WTF ? Ever Heard Of The Term "Free Enterprise" ?
IBM does have the right to make product pricing and licensing decisions as they see fit. Apple exercises exactly the same right by requesting you to run MacOS only on Apple PCs.
Running it inside VMWare is illegal, though technically possible, as I verified personally.
IBM is totally correct in saying that they spent huge sums into the whole system and according to the commonly accepted rules of the Western World it is completely their property, so they have the right to determine how this property is used by other parties.
The Hercules people are just economic parasites who want to exploit the particular structure of IBMs pricing scheme. IBM has the legal and ethical right to deny this, as they employ thousands of highly skilled and paid people to develop the Marvel that is OS/390 and the S/390 system (I hate the meaningless a/b/c/z/i/k/mOS labels). Hercules only created an S/390 CPU emulator and now they want to use IBM software on that, which is vastly more expensive to develop.
The only exception to this rule would kick in if IBM were in a market-dominating position, which they are clearly not. Nobody is forced to buy a S/390 system - HP (e.g. a Superdome server), Oracle, Unisys, Teradata, Fujitsu, Groupe Bull, NEC and others provide very credible alternatives to IBM products.
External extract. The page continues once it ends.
{"state": "the products on the surface", "energy_eV": -0.75, "lengths_Å": {"Mo154–O92": 2.04, "Cl157–Hf55": 2.86, "Mo154–Cl157": 3.15, "O92–Hf55": 2.2}, "height_of_its_Mo_above_the_undisturbed_layer's_highest_heavy_atom_Å": -1.8, "other_changes_among_the_surface's_own_bonds": "Hf82–O92 parted", "bonded_neighbours_Å": {"Hf55": "O80 1.96, O72 2.08, O70 2.14, O92 2.20, S102 2.60, S144 2.74, Cl157 2.86", "O92": "H93 0.97, Mo154 2.04, Hf55 2.20", "Mo154": "O156 1.68, O155 1.70, O92 2.04, Cl158 2.30, S102 2.63", "Cl157": "Hf82 2.54, Hf55 2.86"}, "bader_charges_e": {"Hf55": 2.6, "O92": -1.22, "Mo154": 2.53, "Cl157": -0.69}, "gap_eV": {"r²SCAN+rVV10": 2.67, "HSE06-D3(BJ)": 3.54}, "dipole_e_Å": -0.18}]}, {"sort": "an attack at the S that anchors the inhibitor, with a ligand going to the face's Hf", "equation": "[C₄H₉S]* + MoO₂Cl₂ → Cl* + [C₄H₉S]MoO₂Cl", "outcome": "The reaction's top is no saddle, but a structure with its bonds held at the far end of the learned potential's path, which was still rising there. On the way in between the inhibitors, the potential found no hump that lay above both its own top of the reaction and a level 1.1 eV under the gas.", "doubts": ["Some of these results are doubtful; see the notes after them."], "values": [{"quantity": "energy of the constrained top, from the layer and the gas apart", "eV": {"r²SCAN+rVV10": -0.71, "HSE06-D3(BJ)": -0.77, "optB88-vdW": -0.71, "rev-vdW-DF2": -0.49}, "agreement": "The slab's 4 methods with dispersion agree on the sign, and span 0.28 eV, or 39% of r²SCAN+rVV10's value."}, {"quantity": "reaction energy with all the products on the surface, from the layer and the gas apart", "eV": {"r²SCAN+rVV10": -0.76, "HSE06-D3(BJ)": -0.85, "optB88-vdW": -0.68, "rev-vdW-DF2": -0.5}, "agreement": "The slab's 4 methods with dispersion agree on the sign, and span 0.35 eV, or 46% of r²SCAN+rVV10's value."}, {"quantity": "reaction energy with its last product in the gas, from the layer and the gas apart", "eV": {"r²SCAN+rVV10": -0.31, "HSE06-D3(BJ)": -0.23, "optB88-vdW": -0.16, "rev-vdW-DF2": -0.25}, "agreement": "The slab's 4 methods with dispersion agree on the sign, and span 0.15 eV, or 48% of r²SCAN+rVV10's value."}], "states": [{"state": "the reaction's top", "energy_eV": -0.71, "lengths_Å": {"Mo154–S102": 2.38, "Cl157–Hf55": 2.66, "Mo154–Cl157": 3.04, "S102–Hf55": 2.79}, "height_of_its_Mo_above_the_undisturbed_layer's_highest_heavy_atom_Å": -1.3, "bonded_neighbours_Å": {"Hf55": "O80 1.99, O70 2.09, O72 2.12, O92 2.15, Cl157 2.66, S144 2.79, S102 2.79", "S102": "C101 1.83, Mo154 2.38, Hf55 2.79", "Mo154": "O155 1.68, O156 1.69, Cl158 2.27, S102 2.38", "Cl157": "Hf55 2.66"}, "bader_charges_e": {"Hf55": 2.62, "S102": -0.47, "Mo154": 2.38, "Cl157": -0.68}, "gap_eV": {"r²SCAN+rVV10": 2.25, "HSE06-D3(BJ)": 3.05}, "dipole_e_Å": 0.14}, {"state": "the products on the surface", "energy_eV": -0.76, "lengths_Å": {"Mo154–S102": 2.4, "Cl157–Hf55": 2.88, "Mo154–Cl157": 2.59, "S102–Hf55": 2.74}, "height_of_its_Mo_above_the_undisturbed_layer's_highest_heavy_atom_Å": -1.2, "bonded_neighbours_Å": {"Hf55": "O80 1.98, O70 2.09, O72 2.11, O92 2.14, S144 2.74, S102 2.74, Cl157 2.88", "S102": "C101 1.83, Mo154 2.40, Hf55 2.74", "Mo154": "O156 1.69, O155 1.69, Cl158 2.29, Cl157 2.59, S102 2.40", "Cl157": "Mo154 2.59, Hf55 2.88"}, "bader_charges_e": {"Hf55": 2.62, "S102": -0.5, "Mo154": 2.4, "Cl157": -0.65}, "gap_eV": {"r²SCAN+rVV10": 2.62, "HSE06-D3(BJ)": 3.5}, "dipole_e_Å": -0.06}, {"state": "the surface without what leaves", "energy_eV": -0.31, "lengths_Å": {"Cl157–Hf55": 2.42}, "bonded_neighbours_Å": {"Hf55": "O80 1.98, O72 2.09, O70 2.12, O92 2.19, Cl157 2.42, S144 2.72", "Cl157": "Hf55 2.42"}, "bader_charges_e": {"Hf55": 2.64, "Cl157": -0.7}, "gap_eV": {"r²SCAN+rVV10": 4.23, "HSE06-D3(BJ)": 5.15}, "dipole_e_Å": 0.1}], "positions_Å": {"the reaction's top": "Hf55 4.48 5.60 17.09; O70 5.45 7.02 15.91; O72 5.26 3.64 16.86; O80 3.37 5.28 15.48; O92 2.67 6.73 17.31; C101 3.69 2.65 19.88; S102 4.16 4.39 19.59; S144 7.18 5.85 17.74; Mo154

Others like Google have proved that, given the right software architecture, one does not need a mainframe at all. Just a large set of cheap PCs can handle enormous workloads (say all of Europe's flight reservations) as reliable as a mainframe at 1/10th of cost. It does not matter that PCs have a much higher failure rate.
The basic idea is to split up a large problem and "map" the individual slices to the PCs. For example, each PC would handle just five aircrafts and the system would automatically route users to the correct PCs to make reservations. Harddisks would be mirrored with something like the Google File System and another PC would automatically take over and use on of the three mirror disks to continue operations. The GFS would also run on a PC cluster. All of those PCs are networked using standard 1GBit Ethernet switches and routers.
For a moderately sized mainframe, you can buy more than 500 High-End PCs, including all networking and run a much larger workload, assuming your software supports this system model.